THERE is always an atmosphere about the East, and a story in this book, entitled "The Curse," is most dramatic. It tells of an Englishwoman who invoked the wrath of a Yogi, or holy man, who demanded the Englishwoman's Ayah to procure him a hair from her mistress's head. The terrible tragedy that was averted by the faithful servant giving the Yogi a mat hair instead of the human one will enthral everyone. Another amazing tale from the East concerns the experience of three Englishmen and two women who witnessed the spectacle of weights, amounting to two tons, lifted of their own accord to a height of nearly two feet from the floor by, apparently, mental suggestion.

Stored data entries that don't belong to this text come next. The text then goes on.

Computed values

compound & symmetry & case & method & remark & result & experiment \\
\hline
monoclinic HfO2 & P21/c & -3.6% uniaxial strain along [100] & r2SCAN & - & a 4.910 Å; unit-cell parameter b 5.232 Å; c-axis lattice parameter 5.262 Å; crystallographic density D$_{x}$ 10.45 g cm⁻³; nearest-neighbor distance averaged over all atoms 2.053 Å; shortest bond length from O to its first coordination sphere 2.019 Å & HfO2 (P21/c): a = 5.116, b = 5.172, c = 5.295 Å (on the paper's own axes); unstrained HfO2 (monoclinic, baddeleyite type, P21/c): density 10.108 g/cm³ (298 K, X-ray density) \\
zinc cyanamide & I$\bar{4}$m2, no. 119 & - & r2SCAN-L & - & calculated E$_{gap}$ 2.97 eV & ZnCN2 (I-42d): band gap 4.32 eV (indirect gap) \\
Rb2K2BeP2 & R-3m & - & r2SCAN & - & enthalpy of formation -0.50 eV/atom & - \\
SrNiAlGe2 & I4mm & - & r2SCAN & - & crystallographic density D$_{x}$ 5.533 g cm⁻³; nearest-neighbor distance averaged over all atoms 2.574 Å; a 4.380 Å; c-axis lattice parameter 9.965 Å; mean Al-site bond distance (CN = 5) 2.639 Å & - \\
scandium monosulfide & P6$_{3}$/mmc, no. 194 & - & OFR2 & - & volume 17.7 Å³/atom & ScS (Fm-3m): volume 17.23 Å³/atom (diffraction) \\
Hg$_{3}$ZnS$_{3}$Te & Pm, no. 6 & - & LDA & doubtful: it includes the strain energy of another functional's geometry & enthalpy of formation -0.34 eV/atom & - \\
Pb$_{2}$TeSe$_{6}$ & C2/m, no. 12 & - & r2SCAN & doubtful: it includes the strain energy of another functional's geometry & enthalpy of formation -0.16 eV/atom & - \\
AuNiSb & F-43m & - & MS2 & - & enthalpy of formation -0.12 eV/atom & - \\
Na$_{2}$ZnO$_{2}$ & Ibam, no. 72 & - & evGW0@r2SCAN & - & calculated E$_{gap}$ 3.82 eV & - \\
LuInO3 & P21/m & on the lattice of LuYO3 & LMBJ & - & calculated E$_{gap}$ 3.43 eV & - \\
Sr$_{3}$Al$_{2}$As$_{4}$ & C2/c, no. 15 & (100)-plane biaxial strain: -0.75% & r2SCAN & - & E$_{strained}$ − E$_{unstrained}$ 0.997 meV atom⁻¹; mean in-plane stress σ$_{∥}$ (positive = tensile) -0.806 GPa & - \\
Ba$_{2}$IrCu & R3m, no. 160 & (0001)-plane biaxial strain: +0.75% & r2SCAN & - & lowest ω$_{opt}$(Γ) (< 0 if imaginary) 55.27 cm-1 & - \\
GdSnC & P4/nmm & - & PBEsol & - & crystallographic density D$_{x}$ 7.695 g cm⁻³; nearest-neighbor distance averaged over all atoms 2.572 Å; a 3.851 Å; c-axis lattice parameter 8.379 Å; mean C-site bond distance (CN = 4) 2.313 Å & - \\
Ta2Se3 & P21/m & +2.4% biaxial strain in the (100) plane & r2SCAN & - & volume 21.1 Å³/atom & - \\
HfNbZnIn & P4mm, no. 99 & - & PBEsol & - & volume 18.1 Å³/atom & - \\
Cd2SnPbSb4 & I-4 & - & PBEsol & - & electronic density of states near the Fermi level (within about 0.4 eV) 0.148 states/eV per atom; highest Γ-point phonon frequency of the simulation cell 172.7 cm-1; CdSnSb$_{2}$–CdPbSb$_{2}$ mixing energy (I$\bar{4}$2d endmembers as reference) 0.179 meV atom⁻¹ & - \\
BaSr$_{2}$ZrSn$_{2}$O$_{9}$ & P3m1, no. 156 & - & HSE06 & - & enthalpy of formation -2.64 eV/atom & - \\
SrMg$_{2}$O$_{3}$ & Immm, no. 71 & - & RPA@r2SCAN & - & enthalpy of formation -2.99 eV/atom & - \\
CsCl-type AlCo & - & - & r2SCAN & doubtful & a 2.823 Å; crystallographic density D$_{x}$ 6.339 g cm⁻³; nearest-neighbor distance averaged over all atoms 2.445 Å; Al–neighbour distance averaged over the 8 closest atoms 2.445 Å & a = 2.85 Å (CsCl type), density 6.14 g/cm³ (B2, from lattice parameters) \\
TiTa$_{2}$W$_{5}$ & I4/mmm, no. 139 & - & EAM (force field) & without LO-TO splitting & highest optical phonon frequency at Γ 288 cm-1 & - \\
Ti$_{2}$Mo$_{2}$Se$_{5}$Te$_{3}$ & P3m1, no. 156 & (0001)-plane biaxial strain: +3% & r2SCAN+rVV10 & - & lattice strain perpendicular to the (0001) planes -1.571 % & - \\
HgMg$_{3}$S$_{4}$ & P$\bar{4}$m2, no. 115 & - & rSCAN & - & enthalpy of formation -1.29 eV/atom & - \\
Ga$_{5}$PAs$_{2}$Sb$_{2}$ & Imm2, no. 44 & - & PBEsol & - & lowest ω$_{opt}$(Γ) (< 0 if imaginary) 50.42 cm-1; average lattice thermal conductivity at 300 K 17.25 W/(m K); mean κ$_{lat}$ of the monoisotopic crystal at T = 300 K 17.56 W/(m K) & - \\
Pb2Hg4Se3S3 & P1 & +3% biaxial strain in the (001) plane & PBEsol & - & volume 29.5 Å³/atom & - \\
Cu3AuN & Pm-3m & - & rev-vdW-DF2 & - & volume 12.3 Å³/atom & - \\
VInBiF$_{6}$ & P3, no. 143 & - & LDA & - & net magnetic moment μ 0.33 μB per atom & - \\
ZrInZn$_{2}$ & P4/mmm, no. 123 & - & PBEsol & - & electronic density of states near the Fermi level (within about 0.2 eV) 0.346 states/eV per atom; Voigt–Reuss–Hill shear modulus 64.93 GPa; Hill Young's modulus E$_{H}$ 161.4 GPa; c$_{11}$ 182.1 GPa; c$_{12}$ 71.24 GPa; c$_{13}$ 68.77 GPa & - \\
Ga$_{4}$S$_{4}$TeSe & Imm2, no. 44 & - & r2SCAN & - & volume 25.5 Å³/atom & - \\
Si$_{2}$SnGe & Cc, no. 9 & -2% uniaxial strain parallel to [001] & SevenNet-0 (machine-learned potential) & without LO-TO splitting & highest optical phonon frequency at Γ 438 cm-1 & - \\
Li$_{2}$MgBr$_{2}$Cl$_{2}$ & Cmmm, no. 65 & - & r2SCAN+D3(BJ)-ATM & - & electron effective mass 0.34 mₑ & - \\
digallium pentatelluride & I4/m, no. 87 & +2.25% uniaxial strain parallel to [100] & HSE06 & - & calculated E$_{g}$^dir 1.763 eV; E$_{strained}$ − E$_{unstrained}$ 1.691 meV atom⁻¹; axial stress under uniaxial loading (tensile positive) 0.713 GPa & Ga2Te5 (I4/m): smallest direct gap 1.36 eV (film, optical absorption corrected for scattering) \\
Pb$_{2}$SSe & I4$_{1}$/amd, no. 141 & at 2 GPa & r2SCAN+SOC & - & volume 27.0 Å³/atom & - \\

{"compound": "ScRhTe", "space_group": "F-43m", "system": "(210) surface", "method": "r2SCAN meta-GGA", "surface formation energy [J/m²]": 1.2}
{"compound": "Sc5Hf3", "space_group": "P-6m2", "system": "(10-10) surface", "method": "r2SCAN meta-GGA", "non-dissociative CH4 adsorption energy with the r2SCAN functional [eV]": -0.21}
{"compound": "KSr4GaAs2Te3", "space_group": "P21/c, monoclinic", "method": "r2SCAN+rVV10", "density [g/cc]": 4.38, "atomization energy per atom [eV per atom]": 3.75}
{"compound": "Ba4Hf2Nb4O13", "space_group": "I4/mmm, tetragonal", "method": "r2SCAN meta-GGA", "formation energy [eV per atom]": -3.1}
{"compound": "NaGdGe38Se8S32", "space_group": "P-1, triclinic", "method": "HSE06 hybrid DFT", "theoretical energy band gap [eV]": 0.7}
{"compound": "Ca2GaPN4", "space_group": "I-4, tetragonal", "method": "HSE06 hybrid DFT", "formation energy [eV per atom]": -0.9}
{"compound": "ZnZrSn5O13", "space_group": "C2/m, monoclinic", "method": "HSE06 hybrid DFT", "formation energy [eV per atom]": -1.9}
{"compound": "Mg5O4(OH)F (0001) surface", "space_group": "P-3m1, trigonal", "system": "against: CdTe", "method": "HSE06, as a correction to r2SCAN+rVV10", "HSE06 ionisation potential (IP) [eV]": 9.92, "depth of the HSE06 conduction band minimum below the vacuum level [eV]": 6.99}
{"compound": "AgW19Te6Se32", "space_group": "R3, rhombohedral", "method": "r2SCAN+rVV10", "density [g/cc]": 8.35, "energy above the lowest-energy combination of other phases [meV atom⁻¹]": 77, "atomization energy per atom [eV per atom]": 5.00, "Fermi-level density of states [per eV per atom]": 0.12}
{"compound": "Sc31As10S30", "space_group": "P-1, triclinic", "method": "r2SCAN+rVV10", "Wulff-shape surface energy Σγ_hkl A_hkl/ΣA_hkl [J/m²]": 0.56, "percentage area of the main crystallographic form in the equilibrium habit [%]": 52, "ECS flatness": 2.61, "degree of elongation of the equilibrium particle shape": 1.07, "Wadell sphericity of the Wulff polyhedron": 0.74, "formation energy of a 5-nanometer particle [eV per atom]": -1.867}
{"compound": "Si2O3S2 (1 1 2) surface", "space_group": "C2/c, monoclinic", "method": "r2SCAN meta-GGA", "surface formation energy [J/m²]": 0.8}
{"compound": "Zr2SnC MAX phase (0001) surface", "method": "r2SCAN meta-GGA", "surface formation energy [J/m²]": 1.9}
{"compound": "wolframite-type ScTaO4", "method": "r2SCAN meta-GGA", "density [g/cc]": 6.89, "energy above the lowest-energy combination of other phases [meV atom⁻¹]": -72, "atomization energy per atom [eV per atom]": 7.35}
{"compound": "powellite (CaMoO4)", "method": "r2SCAN meta-GGA", "bulk modulus B0 [GPa]": 84, "measured": "bulk modulus 83 GPa"}
{"compound": "Mg9PdSi10P20", "space_group": "I-4, tetragonal", "method": "G0W0 with spin-orbit coupling", "theoretical energy band gap [eV]": 1.2}
{"compound": "LuPdSn", "space_group": "F-43m, cubic", "method": "r2SCAN meta-GGA", "cell volume per atom [Å3/atom]": 23}
{"compound": "Cr4O3(AsO4)2", "space_group": "P-1, triclinic", "method": "r2SCAN meta-GGA", "formation energy [eV per atom]": -1.9}
{"compound": "CsTi28B32O8N8", "space_group": "P3m1, trigonal", "method": "r2SCAN+rVV10", "formation energy [eV per atom]": -1.6}
{"compound": "Sn2(BF4)F3", "space_group": "Pnma, orthorhombic", "system": "NSP calculation", "method": "r2SCAN+rVV10", "formation energy [eV per atom]": -2.7}
{"compound": "Ba2BiAlO6", "space_group": "P-3m1, trigonal", "method": "r2SCAN meta-GGA", "net spin moment [Bohr magnetons per atom]": 0.0}
{"compound": "AcSBr", "space_group": "R-3m, rhombohedral", "method": "r2SCAN+rVV10", "density [g/cc]": 5.94, "energy above the lowest-energy combination of other phases [meV atom⁻¹]": 18, "atomization energy per atom [eV per atom]": 5.27}
{"compound": "Cs7K2Ag3As2I6", "space_group": "R-3m", "method": "r2SCAN+rVV10", "density [g/cc]": 4.55, "energy above the lowest-energy combination of other phases [meV atom⁻¹]": 80, "atomization energy per atom [eV per atom]": 2.75}
{"compound": "KMn2(PO4)3", "space_group": "R-3c, rhombohedral", "method": "r2SCAN+U", "formation energy [eV per atom]": -2.3}
{"compound": "PbZn7Al16O32", "space_group": "P-43m, cubic", "method": "r2SCAN meta-GGA", "theoretical energy band gap [eV]": 2.9}
{"compound": "Ti5TaPd8", "space_group": "Pmmm, orthorhombic", "method": "r2SCAN meta-GGA", "density [g/cc]": 9.71, "energy above the lowest-energy combination of other phases [meV atom⁻¹]": 26, "atomization energy per atom [eV per atom]": 5.14, "Fermi-level density of states [per eV per atom]": 0.74}
{"compound": "Ni8Cu3Ga4Sn2Ge2 (0001) surface", "space_group": "R-3m, rhombohedral", "method": "r2SCAN meta-GGA", "meta-GGA (r2SCAN) adsorption energy for *H [eV]": 0.06, "E_ads of CH3 (r2SCAN) [eV]": 0.60, "r2SCAN adsorption energy of H relative to that of CH3 [eV]": -0.54}
{"compound": "monoclinic Cu6Sn5", "method": "r2SCAN meta-GGA", "shear elastic modulus [GPa]": 42, "Young's modulus [GPa]": 110, "measured": "shear modulus 32.68 GPa (293 K, from Young's modulus and Poisson's ratio measured in compression), Young's modulus 94.4 GPa (ultrasonic pulse-echo)"}
{"compound": "AgUVO6", "space_group": "P21/c", "method": "r2SCAN meta-GGA", "bulk modulus B0 [GPa]": 44}
{"compound": "YZn2AuO4", "space_group": "P-3m1, trigonal", "method": "HSE06 hybrid DFT", "theoretical minimum vertical gap between the valence and conduction bands [eV]": 3.58, "theoretical band gap including spin-orbit coupling [eV]": 2.55}
{"compound": "Cr2Ti2O7", "space_group": "P-1, triclinic", "method": "r2SCAN+U", "largest local moment [μ_B]": 2.39, "volume magnetization μ0M [T]": 0.00, "energy advantage of parallel spin alignment over the best alternative arrangement [meV per magnetic atom]": -14}
{"compound": "Li6MgTe4", "space_group": "Cmcm", "method": "HSE06 hybrid DFT", "theoretical energy band gap [eV]": 3.2}
{"compound": "Sr2CaWO6", "space_group": "P21/c, monoclinic", "method": "PBE0", "net spin moment [Bohr magnetons per atom]": 0.0}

To readers interested in spiritualism two stories of photographic manifestation will prove interesting. One about a certain rector, who, on taking photographs of an historic church, found on every negative the figures of priests and nuns kneeling or officiating at the altar. The other is of an engaged girl, who had her photograph taken at a studio. Finding that the photographers were very loath to let her see proofs, she sent a friend, who finally persuaded them to reveal the proofs. The friend was horrified to see in the proofs the figure of the engaged girl's future husband standing behind his fiancée with an upraised dagger, a manifestation that was dreadfully fulfilled. Another story dealing with photographs, and a most poignant one, is that of a man who relates how on three occasions a photograph of someone dear to him has been destroyed prior to the subject's death. In this way he has received a warning of the death of his wife and his two sons, and he most tragically ends: "I have one photograph left, and I shall feel so happy when I lose that; it is a photograph of myself!"'
AN interesting example of television is the story told by a member of the Scott's South Pole Expedition in 1912, who had a vision of the Norwegians reaching the South Pole on the exact day that nearly a year later he learnt that they did actually arrive.
THERE are countless other intriguing stories and recollections in this book, and Weird Stories makes a most successful "thriller." Particularly so because the majority of the stories concern twentieth-century experiences, which seem all the more eerie in a world that is no longer ruled by a general superstition of, to quote the Ingoldsby Legends, "Witches and Warlocks, Ghosts, Goblins and Ghouls." — WILFRED GAVIN.